Digg Embroiled In HD DVD Controversy
The posting of a code that decrypts HD DVD format DRM caused plenty of uproar at the social news site when Digg administrators took down posts and banned accounts over it. That was just the start.
|Digg Embroiled In HD DVD Controversy|
Everything started when a Digg user posted a string of hexadecimal code. Those unassuming 32 characters can be used with certain software to allow the playback of HD DVD content on Linux systems, which are otherwise unsupported by the movie industry.
The original story received thousands of Diggs from site users; then, the story vanished. People screamed ‘censorship’ and began posting new stories containing the code. Those too were short-lived on Digg, but very heavily noticed.

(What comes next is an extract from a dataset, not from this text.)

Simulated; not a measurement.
{"formula": "Ca2CrO3(PO4)", "space_group": "Cm", "property": "electric field gradients and quadrupole couplings", "method": {"name": "r²SCAN+U (U = 1 eV on Cr)", "program": "dft", "known_error": "In our tests on 74 crystals, none a known magnet or with a U, 83 quadrupole couplings lay typically 10% from the measured ones, but small ones can be far off, and in four salts with nearly degenerate d orbitals Fe's Mössbauer splittings were mostly 1.6 to 3 times too large."}, "notes": ["The gradients are for atoms at rest. Vzz is the tensor's principal value of largest size. A coupling is the size of eQVzz/h, for the isotope's tabulated quadrupole moment Q (Stone, IAEA, INDC(NDS)-0833, 2021). A site's number counts its element's sites in the structure's order.", "The gradients are those of the magnetic state, whose order, uneven filling of the orbitals or slight distortion can give a site a gradient or an asymmetry that the structure's symmetry forbids. Where it makes a site's atoms differ, the largest is given. An NQR line leaves out the hyperfine field of that order, which would split it.", "The remaining notes are on the crystal's structure and ground state.", "r²SCAN+U can choose the wrong magnetic order, or give one to a crystal that really has none."], "caution": "Some of these results are doubtful; see the notes after them.", "structure": {"cell": {"a": 7.051, "b": 9.156, "c": 4.79, "beta": 101.15}, "sites": [["Ca", "4b", 0, 0.1958, 0], ["Cr", "2a", 0.2874, 0, 0.5829], ["P", "2a", 0.7276, 0, 0.4124], ["O", "2a", 0.1395, 0, 0.2708], ["O", "2a", 0.5249, 0, 0.5069], ["O", "2a", 0.8782, 0, 0.6884], ["O", "4b", 0.2375, 0.3616, 0.2355], ["O", "4b", 0.2663, 0.148, 0.7811]], "relaxed_in": "r²SCAN+U (U = 1 eV on Cr)", "starting_structure": "a calculated one from the Open Quantum Materials Database"}, "values": {"sites": {"Ca": {"Vzz_1e21_V_per_m2": 2.64, "asymmetry": 0.86, "isotope": "43Ca", "quadrupole_coupling_size_MHz": 2.61, "highest_NQR_line_MHz": 0.515}, "Cr": {"Vzz_1e21_V_per_m2": 8.2, "asymmetry": 0.53, "isotope": "53Cr", "quadrupole_coupling_size_MHz": 29.7, "highest_NQR_line_MHz": 15.6}, "P": {"Vzz_1e21_V_per_m2": 4.53, "asymmetry": 0.12}, "O1": {"Vzz_1e21_V_per_m2": -4.81, "asymmetry": 0.4, "Vzz_axis": "along b", "isotope": "17O", "quadrupole_coupling_size_MHz": 2.98, "highest_NQR_line_MHz": 0.867}, "O2": {"Vzz_1e21_V_per_m2": 11.7, "asymmetry": 0.22, "Vzz_axis": "towards a neighbouring P", "isotope": "17O", "quadrupole_coupling_size_MHz": 7.23, "highest_NQR_line_MHz": 2.15}, "O3": {"Vzz_1e21_V_per_m2": 8.89, "asymmetry": 0.11, "Vzz_axis": "towards a neighbouring P", "isotope": "17O", "quadrupole_coupling_size_MHz": 5.5, "highest_NQR_line_MHz": 1.65}, "O4": {"Vzz_1e21_V_per_m2": 8.78, "asymmetry": 0.28, "Vzz_axis": "towards a neighbouring P", "isotope": "17O", "quadrupole_coupling_size_MHz": 5.44, "highest_NQR_line_MHz": 1.61}, "O5": {"Vzz_1e21_V_per_m2": 4.46, "asymmetry": 0.91, "Vzz_axis": "towards a neighbouring Cr", "isotope": "17O", "quadrupole_coupling_size_MHz": 2.76, "highest_NQR_line_MHz": 0.74}}}, "ground_state": {"method": "r²SCAN+U", "program": "dft", "energy_above_hull_meV_per_atom": 98, "magnetic_order": "ferromagnetic", "kind_of_order_is_decided_in_this_method": false}, "notes_on_the_results": {"notes": ["By Löwdin's projections, O2's p orbital along the axis of Vzz holds 1.50 electrons, and the two across it 1.78 each on average; O3's p orbital along the axis of Vzz holds 1.56 electrons, and the two across it 1.78 each on average; O4's p orbital along the axis of Vzz holds 1.56 electrons, and the two across it 1.78 each on average. These counts move charge from anions to cations, so they compare only between sites with like neighbours, and to about 0.03 electron. In our tests such counts followed large changes of a gradient, but not always those of about 10%.", "Where the asymmetry is near 1, Vzz's sign and axis say little.", "The remaining notes are on the crystal's structure and ground state.", "The magnetic order is undecided, since the lowest states are too close to rank with confidence.", "The gap depends on the order: in r²SCAN+U and on the same k-points, another state, with opposed spins and no net moment, has a gap that is 0.24 eV wider.", "The electrons with a U may settle in several states, and this is the lowest that a search found in this cell.", "In our tests on oxides of tetravalent or pentavalent Cr, so narrow a gap in r²SCAN with a U was typically a quarter of HSE06's. So it may be several times too narrow, though the only one that we could set against measurement was too wide."]}, "run_times": {"this_property": ["r²SCAN+U single point with electric field gradients (11 atoms, 288 k-points, spin-polarised): 26 s on 16 vCPUs (AMD EPYC).", "r²SCAN+U single point (11 atoms, 288 k-points, spin-polarised): 38 s on 16 vCPUs (AMD EPYC).", "Together these used 17 vCPU-minutes."]}}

As the stories were removed, some users were banned from Digg for posting the code. Manuel Amador, who runs the Rudd-O blog that started the whole kerfuffle by being linked in the original Digg post, found himself banned when Digg admins received a cease and desist notice to take down the code.
Digg co-founder Jay Adelson blogged about the HD DVD takedown request:
We’ve been notified by the owners of this intellectual property that they believe the posting of the encryption key infringes their intellectual property rights. In order to respect these rights and to comply with the law, we have removed postings of the key that have been brought to our attention. Whether you agree or disagree with the policies of the intellectual property holders and consortiums, in order for Digg to survive, it must abide by the law.
Adelson didn’t mention something about HD DVD. As noted by Texyt, some episodes of the DiggNation video podcasts have been sponsored by HD DVD. Digg isn’t hiding these sponsorships, but they weren’t actively mentioned in context with the other HD DVD activity yesterday either.
However, the issue with the code being online in the first place goes all the way back to February of this year. The source code first appeared on the Doom9 forums, and then made it to a story on a Wired blog.
The final word on the HD DVD encryption key on Digg comes from its most well-known Digger, co-founder Kevin Rose:
But now, after seeing hundreds of stories and reading thousands of comments, you’ve made it clear. You’d rather see Digg go down fighting than bow down to a bigger company. We hear you, and effective immediately we won’t delete stories or comments containing the code and will deal with whatever the consequences might be. If we lose, then what the hell, at least we died trying.
As of press time, Digg was up and running normally.